Last week, Green co-leader Russel Norman compared Prime Minister John Key to Sir Robert Muldoon. Most Kiwis were left scratching their heads. Key? Muldoon? They are nothing like each other.

But having invited the comparison, you can't help but then compare Norman to Muldoon.

Norman was safe and secure in launching a personal attack on Key. It is Key's style and strategy not to fire back. But Muldoon would not have sat quietly by. Muldoon would have eaten him up and spat him out.

Muldoon also would never have shared his leadership as Norman does. He wasn't a touchy-feely, let's-sit-around-the-table-holding-hands sort of guy. He was leader and that was that. Muldoon would never have tolerated a co-leader.


And then there was Norman crying, "Give me back my flag. Give me back my flag." That was when he was attempting to stick the Tibetan flag in the face of Chinese Vice-President Xi Jinping. Muldoon would never have done that. He was polite and respectful to our guests, whatever he thought of their domestic politics.

And if Muldoon did get into a scuffle, he would not have come out second. Once a rowdy group of young protesters shouting "Heil Hitler" attacked Muldoon as he was leaving a meeting. They hit him in the face, kicked his leg and shoved him against his car.

The then Leader of the Opposition decked one and chased the others down the street shouting, "One at a time and you're welcome".

Muldoon was condemned for brawling in the streets. But everyday Kiwis liked the guy for his belligerence. They saw in him a man who would get on with the business and who could stick up for himself.

It's hard to imagine Norman, (a) bare-fisted defending himself, and, (b) not having a whinge about it afterwards.

Norman is Australian. Muldoon was a New Zealander through and through. In comparing Key to Muldoon, Norman gave us a very sharp reminder that he's a very recent arrival.

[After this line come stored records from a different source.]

Computed values

Calculations on CdHfN₂ (space group R3̄m) with LAK (remark: doubtful: it includes the strain energy of another functional's geometry) yield an energy of formation of -0.9 eV/atom.

Calculations on YScSe₂O₆F₂ (space group Pm) with optB88-vdW (remark: doubtful: it includes the strain energy of another functional's geometry) yield an energy of formation of -2.5 eV/atom.

With BEEF-vdW, we obtain for LiTiPdIn (space group F4̄3m) an energy of formation of -0.4 eV/atom.

With r2SCAN+SOC, we obtain for NaAg₂InCl₆ (space group R3) an energy of formation of -1.2 eV/atom.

Simulation summary

Q: What does PET-OMAD-S (machine-learned potential) give for Au8Cs2Rb2As3P (C222, orthorhombic) (remark: doubtful: it relaxed to a cell whose proportions differ from the given one's by over 8%)?
A: The average volume per atom is 31.7 Å³/atom.

Task: estimate the r²SCAN+SOC result for ZnLaMg (P-62m, hexagonal).
Answer: N(E) within ~0.2 eV of EF 0.873 states/eV per atom

Q: What does r²SCAN+rVV10 give for the (11-20) surface of BiSF (P63mc) (6.0 Å film)?
A: The ionization energy is 5.79 eV.

Task: estimate the HSE06+D3(BJ) result for an isolated sheet of Pt3Zr2Se10 (C2/m, monoclinic) (1 layer thick).
Answer: EA 4.41 eV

Sn4SbP2 (11-20) surface (R-3m), thickness t = 10.2 Å by r²SCAN → calculated band gap Eg 0.0 eV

No one who lived in New Zealand would ever think Key was in any way a Muldoon. The comparison is bizarre.

Muldoon knew New Zealand was a trading nation. He knew we needed to trade to make our way in the world. He got us free trade with Australia. Norman has opposed every trade deal New Zealand has signed.

Muldoon favoured developing and using New Zealand's abundant natural resources to provide prosperity and to generate jobs. Norman is against most resource developments that are ever proposed.


Muldoon backed New Zealand farming. Norman attacks it.

Norman has a PhD in political science. For Muldoon there were two types of doctors: the ones who made you well, and the ones who made you sick. He would have had a very clear view of what sort of doctor Norman was.

Muldoon fought fascism and totalitarianism in World War II. Norman was for several years active in the Marxist-Leninist Democratic Socialist Party.

They are two very different men. Muldoon was popular. His majority in his electorate was unassailable. The best Norman has done is come third.

They are men of different eras. Muldoon was minister of finance the year Norman was born.

But in other ways they aren't so different.

Muldoon's policies were to control the economy, fix prices, set the exchange rate, invest in hare-brained schemes, and print money to pay for it all.

He all but bankrupted the country.

In this regard, Muldoon and Norman are peas in a pod.